Natural Language Processing

The ability to automatically, consistently, and correctly understand (and extract) information from textual sources is a key characteristic of many real-world AI applications. This trait is similarly critical in the Human Resources (HR) domain. Current state-of-the-art large pre-trained language models have recently demonstrated impressive performance on a wide range of NLP tasks, including natural-language generation, summarization, question answering, reading comprehension, and named entity recognition/resolution. But they have also shown limitations in areas like interpretability, controllability, transparency, and fairness.

At Megagon Labs we focus on how to take advantage of large pre-trained language models and go beyond the current state of the art. We work on the investigation, proposal, and deployment of new models, systems, and approaches that boost natural language processing capabilities. We do this by defining new architectures, using hybrid neuro-symbolic paradigms, and exploring domain-specific characteristics that positively impact the quality, consistency, fairness, and truthfulness of our solutions on HR and related domains.

Related Projects:

Coop: Convex Aggregation for Opinion Summarization

We developed Coop, a tool that enables us to generate more specific summaries by finding better summary vector in the latent space.
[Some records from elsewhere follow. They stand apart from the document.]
DFT (r2SCAN) run on Na2PdS2 (space group Immm, orthorhombic) finished: static ε_r = 12.9
DFT (r2SCAN) run on anatase-type zirconia finished: static ε_r = 15.2 [experiment: ZrO2 (phase not stated): static permittivity 25 (approximate value)]
DFT (r2SCAN) run on SrSbBiO6 (space group P312, trigonal), [11-20] axis strained uniaxially by +1.5% finished: static ε_r = 9.9
DFT (PBEsol) run on GaAl2N3 (space group Imm2, orthorhombic), [001] axis strained uniaxially by -0.75% finished: static ε_r = 9.0
DFT (r2SCAN) run on strontium arsenide (space group P-3m1, trigonal) (remark: doubtful: it relaxed to a cell whose proportions differ from the given one's by over 8%) finished: static ε_r = 14.9
DFT (r2SCAN) run on RbHgScF6 (space group P312), -1.2% uniaxial strain along [11-20] finished: static ε_r = 7.6
DFT (r2SCAN) run on MgCdZn2Te2Se2 (space group C2, monoclinic) finished: static ε_r = 9.5
DFT (PBEsol) run on BaSrN6Cl2 (space group Pm) finished: static ε_r = 8.6
DFT (PBEsol) run on CdGa4P4S (space group R3m, rhombohedral) finished: static ε_r = 12.3
DFT (r2SCAN) run on AgBSeS (space group Cc, monoclinic) finished: static ε_r = 9.3
DFT (r2SCAN) run on BeNaAgSiSe4 (space group I-4, tetragonal), [110] axis strained uniaxially by -2.4% finished: static ε_r = 8.8
DFT (r2SCAN) run on Ca2TaNbO7 (space group Cm, monoclinic) finished: static ε_r = 10.1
monoclinic YSnF7 (P21, No. 4); rev-vdW-DF2; magnetization M 0.00 Bohr magnetons per atom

CoCoSum: Contrastive Summary for Two Comparable Entities

We developed a novel decoding algorithm, co-decoding. For the distinctive opinion summary generation, it emphasizes the distinctive words by contrasting the token probability distribution of the target entity against that of the counterpart entity. For the common opinion summary generation, it highlights the entity-pair specific words by aggregating token probability distributions.

GiNZA

GiNZA is an open-source Japanese NLP library with features such as a one-step installer, high-speed and high-precision analysis, and international capabilities for sentence structure analysis.